Right, that's the default behavior.

> 
> But if an event is per CPU and per task, will it still only trace that
> task? It will never trace another task right?

Yes, the event can be inherited to a child but then child will create a
new event so each task will have its own events.

> 
> Because the way this is currently implemented is that the event that
> requested the callback is the one that records it, even if it runs on
> another CPU:
> 
> In defer_request_nmi():
> 
> 	struct callback_head *work = &event->pending_unwind_work;
> 	int ret;
> 
> 	if (event->pending_unwind_callback)
> 		return 1;
> 
> 	ret = task_work_add(current, work, TWA_NMI_CURRENT);
> 	if (ret)
> 		return ret;
> 
> 	event->pending_unwind_callback = 1;
> 
> The task_work_add() adds the work from the event's pending_unwind_work.
> 
> Now the callback will be:
> 
> static void perf_event_deferred_task(struct callback_head *work)
> {
> 	struct perf_event *event = container_of(work, struct perf_event, pending_unwind_work);
> 
> // the above is the event that requested this.
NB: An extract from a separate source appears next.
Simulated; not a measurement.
{"formula": "Y3Cu3Sb4", "space_group": "I-43d", "property": "point defect", "of": {"defect": "Cu vacancy"}, "method": {"name": "HSE06 supercell at one k-point, with the atoms held where r²SCAN left them after a search in PBEsol, and corrected for its size", "program": "VASP 6.6.1, with our DFT code for the band gap and the permittivities, and pydefect 0.10.1 for the correction"}, "notes": ["A shallow level's depth isn't the hybrid's own, since the model takes its mass and permittivity from the study in r²SCAN."], "caution": "Some of these results are doubtful; see the notes after them.", "structure": {"cell": {"a": 9.569}, "sites": [["Y", "12a", 0.375, 0, 0.25], ["Cu", "12b", 0.875, 0, 0.25], ["Sb", "16c", 0.0782, 0.0782, 0.0782]], "relaxed_in": "r²SCAN", "starting_structure": "a calculated one from the Materials Project"}, "values": {"host_band_gap_eV": 0.63, "stable_charges": [0, -1], "transition_levels": [{"charges": "0/-1", "above_valence_band_eV": 0.01, "below_conduction_band_eV": 0.61, "kind": "shallow acceptor"}]}, "ground_state": {"method": "r²SCAN", "program": "our DFT code", "energy_above_hull_meV_per_atom": 8, "magnetic_order": "none"}, "notes_on_the_results": {"notes": ["Charges from +1 to −1 were calculated, in a supercell of 60 atoms whose images lie 9.6 Å apart. There, at one mean-value k-point, away from Γ, VASP relaxed five defect structures with PBEsol, and then, with r²SCAN, the best at each charge that the defect held. A relaxation stops, often at its first step in the second functional, once it is predicted to gain under 4 meV more in the first or 8 meV in the second, and that gain is counted. One that runs out of steps may have up to 50 meV left. The size correction (after Kumagai and Oba) uses a static permittivity of 28, from our DFT code's perturbation theory with r²SCAN. That functional gives this crystal a direct gap of only 0.48 eV, so the permittivity is a rough one, from a coarse k-mesh that avoids the points of high symmetry.", "VASP then ran HSE06 on two of the defect's structures and on the perfect cell, with the atoms held. Those are the states that were stable in r²SCAN or might become so, and the hybrid hasn't tested any other charge. The valence-band top is the perfect cell's highest level, moved by r²SCAN's step from its k-point to the true top, and the gap of 0.6 eV is HSE06's by our DFT code. These values leave out spin–orbit coupling, which narrows the ground state's gap by 0.09 eV.", "As the Fermi level rises through the gap, the defect's charge goes from 0 to −1. (0/−1) is shallow: no deeper state of its hole was found, and a hydrogen-like model with a calculated band mass of 0.74 free-electron masses binds it by roughly 0.013 eV. No positive state was found to be stable in the gap.", "Counting from the valence-band top, the study from r²SCAN's energies, in the same gap, has (0/−1) shallow, about 0.013 eV from the valence-band top by a hydrogen-like model.", "At a charge of −1, its 4 nearest Sb (at first 2.65 Å away) move by under 0.05 Å on average, and its 4 nearest Y (at first 2.93 Å away) move about 0.15 Å inwards.", "In HSE06 some of the charge is in a band at a charge of 0, so that state is left out.", "These further numbers aren't settled. A state at a charge of 0 isn't counted, since some of the charge is in a band. If it is counted, then by HSE06's own states, at 0 and −1, (0/−1) lies 0.10 eV above the valence-band top. The energy of so spread a hole depends on the cell. At its one k-point, the perfect crystal's highest filled level lies 0.15 eV below the valence-band top, and the hole gains up to 0.10 eV by exchange with itself.", "The remaining notes are on the crystal's structure and ground state.", "In r²SCAN, a gap as narrow as this crystal's is often half the real one, or less."], "on_the_method": {"known_error": "This sort of defect wasn't checked systematically, but donors' levels deeper than 0.1 eV were 0.3 eV from measured ones on average, and anion vacancies' 0.5 eV."}}, "run_times": {"this_property": ["Our DFT code, r²SCAN single point (20 atoms, 3×3×3 k-mesh): 8 s on 4 vCPUs (Intel Xeon 6975P-C).", "Our DFT code, HSE06 single point with band energies (20 atoms, 32 k-points, bands at 1 k-point): 2.5 min on 16 vCPUs (AMD EPYC).", "Our DFT code, r²SCAN single point with band energies (20 atoms, 4×4×4 k-mesh, bands at 4 k-points): 22 s on 4 vCPUs (AMD EPYC).", "Our DFT code, r²SCAN DFPT permittivity and Born charges with their ground state (20 atoms, 3×3×3 k-mesh): 4.9 min on 16 vCPUs (AMD EPYC).", "Our DFT code, r²SCAN DFPT Γ-point phonons with their ground state (20 atoms, 3×3×3 k-mesh): 21 min on 16 vCPUs (AMD EPYC).", "pydefect, finite-size charge corrections, 5 runs: 2 to 4 s each on 4 vCPUs, summing to 12 s.", "Its runs, timed or not, include those on the perfect crystal, and the semilocal search for the defect's structures."]}}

This may run on another CPU.
> 
> 	struct unwind_stacktrace trace;
> 
> 	if (!event->pending_unwind_callback)
> 		return;
> 
> 	if (unwind_deferred_trace(&trace) >= 0) {
> 
> 		/*
> 		 * All accesses to the event must belong to the same implicit RCU
> 		 * read-side critical section as the ->pending_unwind_callback reset.
> 		 * See comment in perf_pending_unwind_sync().
> 		 */
> 		guard(rcu)();
> 		perf_event_callchain_deferred(event, &trace);
> 
> // The above records the stack trace to that event.
> // Again, this may happen on another CPU.
> 
> 	}
> 
> 	event->pending_unwind_callback = 0;
> 	local_dec(&event->ctx->nr_no_switch_fast);
> 	rcuwait_wake_up(&event->pending_unwind_wait);
> }
> 
> Is the recording to an event from one CPU to another CPU an issue, if that
> event also is only tracing a task?

IIUC it should be fine as long as you use the unwind descriptor logic
like in the per-CPU case.  The data should be written to the current
CPU's ring buffer for per-task and per-CPU events.

> 
> > 
> > 	if (event->attr.defer_callchain) {
> > 		if (event->cpu >= 0) {
> > 			err = perf_add_unwind_deferred(event);
> > 			if (err)
> > 				return ERR_PTR(err);
> > 		} else {
> > 			init_task_work(&event->pending_unwind_work,
> > 					perf_event_callchain_deferred,
> > 					perf_event_deferred_task);
> > 		}
> > 	}
> > 
> > > +		err = perf_add_unwind_deferred(event);
> > > +		if (err)
> > > +			return ERR_PTR(err);
> > > +	}
> > > +
> > >  	err = security_perf_event_alloc(event);
> > >  	if (err)
> > >  		return ERR_PTR(err);
> > >  
> > >  	if (event->attr.defer_callchain)
> > >  		init_task_work(&event->pending_unwind_work,
> > > -			       perf_event_callchain_deferred);
> > > +			       perf_event_deferred_task);  
> > 
> > And you can remove here.
> 
> There's nothing wrong with always initializing it. It will just never be
> called.

Ok.

> 
> What situation do we have where cpu is negative? What's the perf command?
> Is there one?

Yep, there's --per-thread option for just per-task events.

Thanks,
Namhyung